##### Exercise passage

Jump to content

He never initiates phone calls/texts. I'm so confused!


Miss Grumpy

Recommended Posts

Hi, I'm seeing a guy whom I met on dating website 9 months ago. When we met, we exchanged a few messages and met up straight away. We had a long and intense first date and have been seeing each other every week since then. I met most of his close friends, his mum and even his nan.

 

He's very nice to me when we're are together but once we are apart, he never calls/texts me! He replies my texts and calls me back within reasonable timespan if he couldn't pick up . He said even thought of me going off with other guy drives him crazy.

 

Although we were at it all the time for the first few months, now it slowed down but still have sex at least once in one date which is once a week.

 

He once told me that he was scared to show how he felt about me and sometimes even pushed me away not to get hurt. He also said that I was the best girl he ever met and he couldn't believe how lucky he was to have me, and that I'm flawless to him. He was so emotional when he told me this he was crying.

 

BUT we are technically not in a relationship because he feels he's not ready for one due to his career/dream/lifestyle. Relationship/love is not very important for him at the moment and he doesn't want a girlfriend he says.

 

So I asked him if he wanted me to back off so he can concentrate on whatever is important for him but he couldn't give me the answer and just said he wanted me to be happy because I deserve it. He left me to choose it whether I stay or leave. He said he'd miss me a lot if we stop seeing each other but he couldn't tie me down as it'd make him feel that he's taking advantage of me.

 

I want to be with him as long as he genuinely likes me but can't help feeling unwanted for not hearing from him unless I make a move. He was always like that and I complained to him many times but he never changed. I used to try and not contacting him until he did, it took him a week to call me.

##########

Work task
According to the forum post about a man who never initiates calls or texts, how long ago did the writer meet him on a dating website?

##### Source data

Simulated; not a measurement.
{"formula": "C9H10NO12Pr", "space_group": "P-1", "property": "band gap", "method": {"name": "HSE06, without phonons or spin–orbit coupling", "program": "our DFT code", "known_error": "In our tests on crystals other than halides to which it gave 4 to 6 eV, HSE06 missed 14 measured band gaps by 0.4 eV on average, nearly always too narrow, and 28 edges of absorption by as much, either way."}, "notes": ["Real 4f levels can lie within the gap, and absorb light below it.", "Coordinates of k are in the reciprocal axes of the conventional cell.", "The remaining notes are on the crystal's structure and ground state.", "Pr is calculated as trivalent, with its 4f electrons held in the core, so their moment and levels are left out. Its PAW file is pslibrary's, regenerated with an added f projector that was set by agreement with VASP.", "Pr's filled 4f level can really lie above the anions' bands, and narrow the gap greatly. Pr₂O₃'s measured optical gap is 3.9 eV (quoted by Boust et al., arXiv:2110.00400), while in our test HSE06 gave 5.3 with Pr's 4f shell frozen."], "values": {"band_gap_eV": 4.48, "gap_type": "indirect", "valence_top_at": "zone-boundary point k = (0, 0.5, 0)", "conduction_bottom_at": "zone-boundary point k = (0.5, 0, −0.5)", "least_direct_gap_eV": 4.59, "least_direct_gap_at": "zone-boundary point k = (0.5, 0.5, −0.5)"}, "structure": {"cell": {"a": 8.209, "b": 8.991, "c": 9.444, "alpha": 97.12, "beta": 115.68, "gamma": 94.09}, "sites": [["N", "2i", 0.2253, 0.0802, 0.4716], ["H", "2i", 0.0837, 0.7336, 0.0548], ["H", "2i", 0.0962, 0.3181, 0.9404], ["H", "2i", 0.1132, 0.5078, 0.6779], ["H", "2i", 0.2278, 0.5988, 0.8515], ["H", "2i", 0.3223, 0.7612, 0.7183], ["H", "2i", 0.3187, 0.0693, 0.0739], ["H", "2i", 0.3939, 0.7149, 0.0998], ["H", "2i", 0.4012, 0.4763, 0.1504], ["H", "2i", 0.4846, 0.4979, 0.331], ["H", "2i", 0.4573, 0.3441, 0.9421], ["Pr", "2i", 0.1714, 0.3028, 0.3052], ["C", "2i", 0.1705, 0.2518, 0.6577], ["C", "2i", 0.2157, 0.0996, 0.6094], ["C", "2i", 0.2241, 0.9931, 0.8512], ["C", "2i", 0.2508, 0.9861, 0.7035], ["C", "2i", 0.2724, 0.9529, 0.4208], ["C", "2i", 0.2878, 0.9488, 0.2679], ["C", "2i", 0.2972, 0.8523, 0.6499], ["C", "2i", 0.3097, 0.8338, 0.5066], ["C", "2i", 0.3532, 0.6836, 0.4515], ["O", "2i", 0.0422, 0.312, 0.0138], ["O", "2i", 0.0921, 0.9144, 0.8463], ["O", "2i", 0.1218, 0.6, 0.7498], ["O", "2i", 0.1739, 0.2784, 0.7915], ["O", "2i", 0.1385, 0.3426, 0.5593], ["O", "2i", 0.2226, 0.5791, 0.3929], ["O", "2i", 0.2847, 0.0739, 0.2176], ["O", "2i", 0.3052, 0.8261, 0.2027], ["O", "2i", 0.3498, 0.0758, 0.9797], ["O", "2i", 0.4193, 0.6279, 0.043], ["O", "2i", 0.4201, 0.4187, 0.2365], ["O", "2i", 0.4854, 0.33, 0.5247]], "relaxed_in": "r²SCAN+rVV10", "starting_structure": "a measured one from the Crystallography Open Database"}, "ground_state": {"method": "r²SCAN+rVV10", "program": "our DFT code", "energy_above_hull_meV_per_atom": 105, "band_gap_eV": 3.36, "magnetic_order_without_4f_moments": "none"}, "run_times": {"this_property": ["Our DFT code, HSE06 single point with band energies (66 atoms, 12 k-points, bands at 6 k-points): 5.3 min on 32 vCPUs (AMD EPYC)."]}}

##########

Result for this exercise
9 months ago.